The unfortunate thing here is that probably nobody from Glowforge is going to read this, they don’t monitor this category.

Oh this is interesting too, it’s a simulator:

Check it, seemingly random mess:

And now TSPed…

Unfortunately they don’t parse the data and tell you how much the relative solutions save, but just looking at the amount of blue you know full well it’s a major savings.

Oh this is fun and really deep, an animated simulation of solving for it:

Anyway, someone should tell GF staff to revisit this issue.


Those are good points. There’s also probably a cost benefit analysis in 1) programmer time, 2) computational time.

I have a separate program I talked Trotec into giving me (not sure what regular price is, but not cheap) that is used for a few things (kerf compensation, redundant points, very limited path editing, etc.), but it’s primary function (for me) is path sorting. I can set a few different parameters - traveling salesman, nearest neighbor, vertical or horizontal weighting, inside geometries first etc.

My typical travel reduction on a puzzle file straight from Illustrator is around 25% — a typical file is about 2200-2300” of travel, and it will reduce that to around 1600”. That alone doesn’t save me much time (because of head speed - it really only saves me like 20 seconds in run time at best), but that would probably be amplified a bit by the slower GF head speed.

But, I’ve started playing around a bit and found that horizontal weighting will save me a fair amount of time. I haven’t done any actual A B C comparisons, but do know that just by observing times that the horizontal nearest neighbor has worked the best for me so far (traveling salesman really bogs down and takes a while to compute with that much path length, so I don’t use it). Makes sense because horizontal (X) movement is much faster than vertical/Y.

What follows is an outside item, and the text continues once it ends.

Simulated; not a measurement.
{"formula": "Sc5Se6", "space_group": "C2/m", "property": "optical response and colour of a metal", "method": {"name": "r²SCAN", "program": "dft", "known_error": "In our tests on 21 metals, its reflectance near 633 nm missed the measured one by 4 percentage points in the median, but by 19 to 28 in copper, TiN and AuAl₂, and in an earlier test by 38 in VN."}, "notes": ["The spectrum is that of independent particles, without local fields or spin–orbit coupling. The free electrons' damping isn't calculated, but taken as 0.1 eV. The transitions between bands are smeared by 0.1 eV, and their lifetimes, which would smooth peaks and dips, are left out.", "A reflectance is a flat surface's at normal incidence, and the colour is that of its mirror reflection in daylight. They and ε are means over polarisations. The film is free-standing and has that mean ε, and the sunlight is AM1.5G. The sphere is far smaller than the wavelength, and a value for a range is a mean over photon energy. The dip is the lowest clear local minimum from 390 to 750 nm, and its place is only rough.", "The lowest plasmon is taken as the first energy at which ε₁ rises through zero with an ε₂ under 2, or under 5 if that zero is sharp. The strongest peak of energy loss can lie far higher."], "structure": {"cell": {"a": 6.651, "b": 11.497, "c": 6.654, "beta": 109.53}, "sites": [["Sc", "2a", 0, 0, 0], ["Sc", "4g", 0, 0.3354, 0], ["Sc", "4h", 0, 0.1648, 0.5], ["Se", "4i", 0.2521, 0, 0.7463], ["Se", "8j", 0.2486, 0.3341, 0.7491]], "relaxed_in": "r²SCAN", "starting_structure": "a calculated one from the Alexandria database"}, "values": {"unscreened_plasma_energy_of_free_electrons_eV": 3.9, "least_unscreened_plasma_energy_over_polarisations_eV": 3.52, "polarisation_of_plasmon_and_onset": "in the direction in which the crystal conducts best", "lowest_plasmon_eV": 1.7, "interband_onset_eV": null, "width_of_clear_window_above_plasmon_eV": 0.0, "reflectance_percent": {"450 nm": 21, "550 nm": 14, "633 nm": 9, "650 nm": 8}, "permittivity_at_633_nm": {"ε1": 2.2, "ε2": 1.6}, "dip_in_reflectance": {"wavelength_nm": 640, "reflectance_percent": 8}, "interband_ε2": {"0.5 eV": 16, "0.75 eV": 16, "1 eV": 5.0, "1.25 eV": 2.4, "1.5 eV": 1.7, "2 eV": 1.3, "3 eV": 3.9, "5 eV": 8.1}, "colour_CIELAB": {"L*": 43, "a*": -5, "b*": -17, "C*": 18}, "sunlight_absorbed_by_an_opaque_piece_percent": 59, "daylight_through_a_10_nm_film_percent": 82, "width_of_hyperbolic_range_eV": 0.0, "absorption_of_a_small_sphere_in_water_um2_per_um3": {"400 to 700 nm": 7.6, "700 to 1350 nm": 26}, "mean_interband_ε2_from_800_to_2500_nm": 8.7}, "ground_state": {"method": "r²SCAN", "program": "dft", "energy_above_hull_meV_per_atom": 0, "magnetic_order": "none"}, "notes_on_the_results": {"notes": ["The free electrons' plasma energy is 3.90 eV (4.4 at 41° from c, 3.7 along b and 3.5 at 21° from a). The plasmon is given for light polarised in the direction in which the crystal conducts best. With the transitions between bands, the lowest plasmon lies at 1.70 eV, where that polarisation's ε₁ rises through zero and ε₂, with the free electrons' part, is 1.8.", "Up to 8 eV, the mean ε₂ of the transitions between bands has local peaks of 25 at 0.6 eV, 8.3 at 4.9 eV and 6.8 at 7.6 eV. For light polarised in the direction in which the crystal conducts best, the ε₂ of the transitions between bands is already over 1 at 0.3 eV, the lowest energy that is looked at, so no onset is given. It is over 1 at the plasmon, so no clear window, in which it would stay under 1, opens there.", "Between 0.5 and 5 eV, a small sphere of it in water absorbs with its most prominent peak at 1.44 eV, where its cross-section for each volume is 66 μm² per μm³ and ε is −3.2 + 1.9i for the polarisation that absorbs most. The sphere's plasmon needs ε₁ near −3.5 and a small ε₂.", "From 7.62 eV to 7.68 eV, ε₁ is negative for one polarisation and positive for another. But to count as hyperbolic it has to be larger in size than ε₂ in both, and no such range is 0.05 eV wide. Within that stretch it comes nearest at 7.65 eV, where ε is −0.30 + 6.5i along b and 0.29 + 6.9i at 29° from c."]}, "run_times": {"this_property": ["r²SCAN single point with independent-particle optics (11 atoms, 256 k-points, 93 empty bands): 40 min on 16 vCPUs (AMD EPYC)."]}}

It will show me the moves if I ask it — I should see how it looks different between balanced, horizontal and vertical.


Just for kicks…

I cut a bunch of freakin’ 8x10" puzzles from a generator, just to get an idea. I don’t think generated puzzles are the best testing solution though.

But, those results anyways, at my normal cut speeds with “throughput on”.

Default file:
Inches: 534.62
Cut time: 1:45 mins

Symmetric Weighting/Nearest Neighbor:
Inches: 493.36 (7% savings)
Cut time: 1:44 mins

Horizontal Weighting/Nearest Neighbor:
Inches: 511.54 (4% savings)
Cut time: 1:44mins

Vertical Weighting/Nearest Neighbor
Inches: 509.77 (4% savings)
Cut time: 1:44 mins

Traveling Salesman/Symetric
Inches: 525.42 in (1% saving)
Cut time: 1:45

Traveling Salesman/Horizontal
Inches: 526.75 (1%)
Cut time: 1:45

Traveling Salesman/Vertical
Inches: 528.51 (1%)
Cut time: 1:45

I could see some of the different cutting patterns, but it just didn’t make a difference hardly at all in time. The “inches” are total head movement for the job, and the head moves so quick (up to 180 inches per second), that a few inches saved doesn’t matter much on this machine.

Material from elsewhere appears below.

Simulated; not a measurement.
{"formula": "KNa2NiO2", "space_group": "I4/mmm", "property": "magnetocrystalline anisotropy and orbital moments", "method": {"name": "r²SCAN with spin–orbit coupling, by second variation with a local stand-in for r²SCAN's exchange–correlation kernel in the spins' response", "program": "dft", "known_error": "Our tests hardly cover such a crystal, and so don't give its error."}, "notes": ["These values belong to the calculated collinear order, which may well not be the real one, and another order would have others.", "In the calculated order, spins are opposed in half of the Ni–Ni pairs at 4.62 Å and in half at 5.59 Å. The real crystal's pattern can be another.", "Orbital moments are means over a site's atoms, within atomic spheres, in second variation, and positive where parallel to the atom's spin.", "The finest k-mesh has 800 points, with 113 empty bands and a smearing of 0.05 eV.", "The anisotropy is for 0 K, and includes the dipolar energy. We haven't tested the orbital moments against measurements.", "The remaining notes are on the crystal's structure and ground state.", "r²SCAN can choose the wrong magnetic order, or give one to a crystal that really has none."], "caution": "Some of these results are doubtful; see the notes after them.", "structure": {"cell": {"a": 4.621, "c": 9.083}, "sites": [["K", "2a", 0, 0, 0], ["Na", "4d", 0, 0.5, 0.25], ["Ni", "2b", 0, 0, 0.5], ["O", "4e", 0, 0, 0.3069]], "relaxed_in": "r²SCAN", "starting_structure": "a calculated one from the Materials Cloud three-dimensional crystals database, as copied in the data set Massive Atomic Diversity"}, "values": {"anisotropy_constant_MJ_per_m3": 0.24, "anisotropy_energy_meV_per_magnetic_atom": 0.14, "easy_axis": "b", "hard_axis": "c", "direction_is_clear_of_the_known_error": null, "orbital_moments_μB": {"spins along b": {"Ni": 0.04}, "spins along a": {"Ni": 0.051}}}, "ground_state": {"method": "r²SCAN", "program": "dft", "energy_above_hull_meV_per_atom": 18, "magnetic_order": "antiferromagnetic", "kind_of_order_is_decided_in_this_method": false}, "notes_on_the_results": {"notes": ["These values may be far off, even in sign, since it is an insulator whose Ni has 4 of one spin's d orbitals, and 3 of the other's, over 80% full.", "Spin–orbit coupling is added to the collinear state by second variation. In r²SCAN the spin moments within atomic spheres are Ni ±0.80, O ±0.10 μB. Without spin–orbit coupling, and on a rough k-mesh, the gap is about 0.8 eV.", "The easiest direction comes out as b. Spins along a cost 0.145 meV per magnetic atom more, and along c, the hardest, 0.570. The barrier between the first two is K = 0.239 MJ/m³. In our tests on insulators semilocal functionals have missed by as much as this K, so which direction is easiest is in some doubt. The order has less symmetry than the crystal, and this is for the domain whose spins are reversed by the shortest step along b and kept by that along a.", "In meV per magnetic atom, the energy along a less that along b is made of +0.148 from spin–orbit coupling in second variation and −0.003 from the dipolar fields of every atom's moment, an anion's too (without a sample's shape). Half the change in each element's spin–orbit energy is K +0.000, Na +0.000, Ni +0.145, O +0.006. That splits what two elements cause together equally between them, and would add up to the first part if second order were exact.", "The DFT code's own check of how the spins respond is poor here, so second variation may be far off a self-consistent result.", "The remaining notes are on the crystal's structure and ground state.", "The magnetic order is undecided, since the lowest states are too close to rank with confidence.", "The gap depends on the order: in r²SCAN and on the same k-points, another state, with a net moment of 1.0 μB per formula unit, has a gap that is 0.10 eV narrower.", "In its magnetic order, a distortion shifts atoms by up to 0.03 Å, which is averaged out in the structure that is given.", "Without a U, the gap in r²SCAN of a compound with moments on an open d shell can be several times too narrow."]}, "run_times": {"this_property": ["r²SCAN single point with force-theorem magnetic anisotropy, 2 runs (12 atoms, 100 k-points, spin-polarised): 24 s and 77 s (800-point k-mesh for the non-self-consistent bands) on 16 vCPUs (AMD EPYC).", "pymatgen, Ewald sums of magnetic dipoles: 1 s on 4 vCPUs (AMD EPYC).", "Together these used 27 vCPU-minutes."]}}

I switched gears and scoured the internet for a free file to use that might have a lot of different elements, and came up with this Dymaxion Map (Laser Cut Dymaxion Map Wall Art SVG File Free Download - For this, I removed the engraves and changed all of the different lines to one color, so everything was a score. I didn’t want to cut out a bunch of dang stuff. I did change this back to “standard” for cutting speed… I dunno why, thought maybe it would show more of a difference or something - I don’t think it messed up any comparisons though since it was a different file. I’m running it in throughput mode right now, just because…

Default file
Inches: 785.44
Cut time: 2:39 mins (throughput mode: 2:02 mins)

Nearest Neighbor/Symmetric
Inches: 558.75
Cut time: 2:25 mins (throughput mode: 1:55)

Traveling Salesman/Symmetric
Inches: 805.69 (actually longer than the default file and whatever order it came in as)
Cut time: 2:35 mins (throughput mode: 2:00 mins)

You may or may not be able to decipher anything from this, but here are some screenshots showing the movement paths:


Nearest Neighbor, Symmetric:

Traveling Salesman, Symmetric:

I don’t know what the basis of traveling salesman is for the software, but it just doesn’t seem to be anywhere near as good as nearest neighbor cutting (and it takes a lot longer to calculate!).